6."Dreams big dreams" by thinking not just about the day-to-day activities of the organization, but about its possibilities.

7.Exercises foresight by examining past and present results to predict the consequences of future decisions.

8.Understands service and stewardship as the first and foremost priority of leadership-applying this to staff, the stakeholders, and the community.

9.Nurtures the growth of employees as a continuous process.

10.Builds community within the organization, where everyone is encouraged to contribute to the greater whole.

Greenleaf writes about the development of the servant-leader: "It begins with the natural feeling that one wants to serve, to serve first. Then, conscious choice brings one to aspire to make sure that other people's highest-priority needs are being served.

"The best test is: Do those served grow as persons? Do they, while being served, become healthier, wiser, freer, more autonomous, more likely themselves to become servants?"

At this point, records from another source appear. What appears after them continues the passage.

Computed values

| crystal | symmetry | system | method | remark | result | lab value |
|---|---|---|---|---|---|---|
| BaMg2PtSi (barium magnesium platinum silicide) | I4mm | neutral interstitial Si, 25 atoms/cell | DFT (r2SCAN) | - | largest shift of a host atom 2.415 Å | - |
| Ti2FeCoSb2 (titanium iron cobalt antimonide) | I-42d | (1 1 0) facet, t_film = 8.3 Å | DFT-PBEsol | - | work function 4.25 eV | - |
| Ti-Fe-Ir compound Ti2FeIr | P4/mmm | - | DFT-PBEsol | - | density of states within about 0.4 eV of the Fermi level 0.765 states/eV per atom; spin polarisation near the Fermi level 32.62 %; largest spin moment on one atom 0.942 μB | - |
| rhombohedral Ni3Se2 | R32 | - | DFT-PBEsol | - | density of states within about 0.2 eV of the Fermi level 0.407 states/eV per atom | - |
| SrAg2Te2 (strontium silver telluride) | P-3m1 | (10-11) facet, t_film = 10.6 Å | N12 | - | ionization potential 4.08 eV | - |
| Au-Ag-Al compound AuAg4Al | Cmmm | (0 1 0) facet, t_film = 12.5 Å | hybrid DFT (HSE06) | - | density of states within about 0.2 eV of the Fermi level 0.255 states/eV per atom | - |
| AuAg2SiSe4 | I-42m | Sb replacing Si, substituted fraction x = 1/4 | hybrid DFT (HSE06) | - | density of states within about 0.4 eV of the Fermi level 0.418 states/eV per atom | - |
| Lu-Cu-Al compound LuCuAl | P-62m | (10-10) facet, t_film = 6.0 Å | DFT (r2SCAN) | - | work function 3.39 eV | - |
| titanium oxybromide | Pmmn | Se replacing Br, substituted fraction x = 1/8 | DFT (LDA) | - | density of states within about 0.4 eV of the Fermi level 0.666 states/eV per atom | - |
| KNaPb2Br6 | R3 | neutral Pb vacancy (site 2 of 2), 30-atom cell, from the pure elements | DFT (LDA) | doubtful: it includes the strain energy of another functional's geometry | defect formation energy 3.84 eV | - |
| Sc-Ni-Au compound Sc3NiAu2 | P4/mmm | Pt replacing Au, substituted fraction x = 1/8 | vdW-DF-cx | doubtful: it includes the strain energy of another functional's geometry | substitution energy -0.86 eV | - |
| AsTe2 | C2/m | - | DFT (r2SCAN) | - | volume 33.1 Å³ per atom | - |
| Sr4PSbICl | P2/m | - | TM | - | energy of formation -1.54 eV per atom | - |
| Mg-Sc-Cu compound MgScCu2 | - | (10-10) thin film, film thickness ~11 Å, plane indexed on the ordered lattice, Pd replacing the outermost Cu atoms | DFT-PBEsol | - | calculated band gap 0.00 eV | - |
| Ge3Sb2SeTe5 | Cm | - | HSEsol | doubtful | density of states within about 0.4 eV of the Fermi level 0.209 states/eV per atom | - |
| Cd3Hg4ZnS8 (cadmium mercury zinc sulfide) | Pm | neutral S-site vacancy (site 4 of 8), 32 atoms/cell | DFT (r2SCAN) | - | mean outward shift of the defect site's first shell of neighbours -0.160 Å; largest shift of a host atom 1.734 Å | - |
| In3Ga3Al2As8 (indium gallium aluminum arsenide) | R3m | neutral antisite Al on the In sublattice (site 1 of 3), relative to the pure elements, supercell of 64 atoms | r²SCAN+D3(BJ)-ATM | - | defect formation energy -0.60 eV | - |
| Cr-Pt-Pd compound CrPt2Pd | P4/mmm | - | PBEsol+DMFT | - | largest lasting moment of a d shell in the paramagnet 3.520 μB; largest instantaneous moment of a d shell 3.764 μB | - |
| Al3InPSb3 | Pm | - | DFT (r2SCAN) | - | energy of formation -0.30 eV per atom | - |
| Fe8Co2Si (iron cobalt silicide) | C2/m | - | DFT (r2SCAN) | - | volume 11.5 Å³ per atom | - |
| Si8C7Ge | F-43m | neutral C-site vacancy (site 2 of 2), 64 atoms/cell | DFT (r2SCAN) | doubtful | net spin moment of the cell 0.250 μB; largest spin moment on one atom 0.015 μB | - |
| La3Cu2BiO8 (lanthanum copper bismuth oxide) | P4mm | Fe replacing Cu (site 1 of 2), substituted fraction x = 1/4 | DFT-PBEsol | doubtful | spin polarisation near the Fermi level -34.11 %; net spin moment of the cell 3.346 μB | - |
| TaNb4Ge3 (tantalum niobium germanide) | C2/c | neutral antisite Nb on the Ta sublattice, relative to the pure elements, supercell of 32 atoms | DFT (r2SCAN) | - | defect formation energy -0.16 eV | - |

The signs will be evident when you begin to practice servant-leadership. You'll find a shift from "It's not my job" to "Whatever it takes!" as your team's mantra. You'll see your maintenance staff helping a resident navigate the stairs. Your team will start suggesting creative and productive ways to do things better. When you see these signs, you're well on the way to becoming a servant-leader and, in the process, inspiring each team member to better serve each other, your customers, and your community.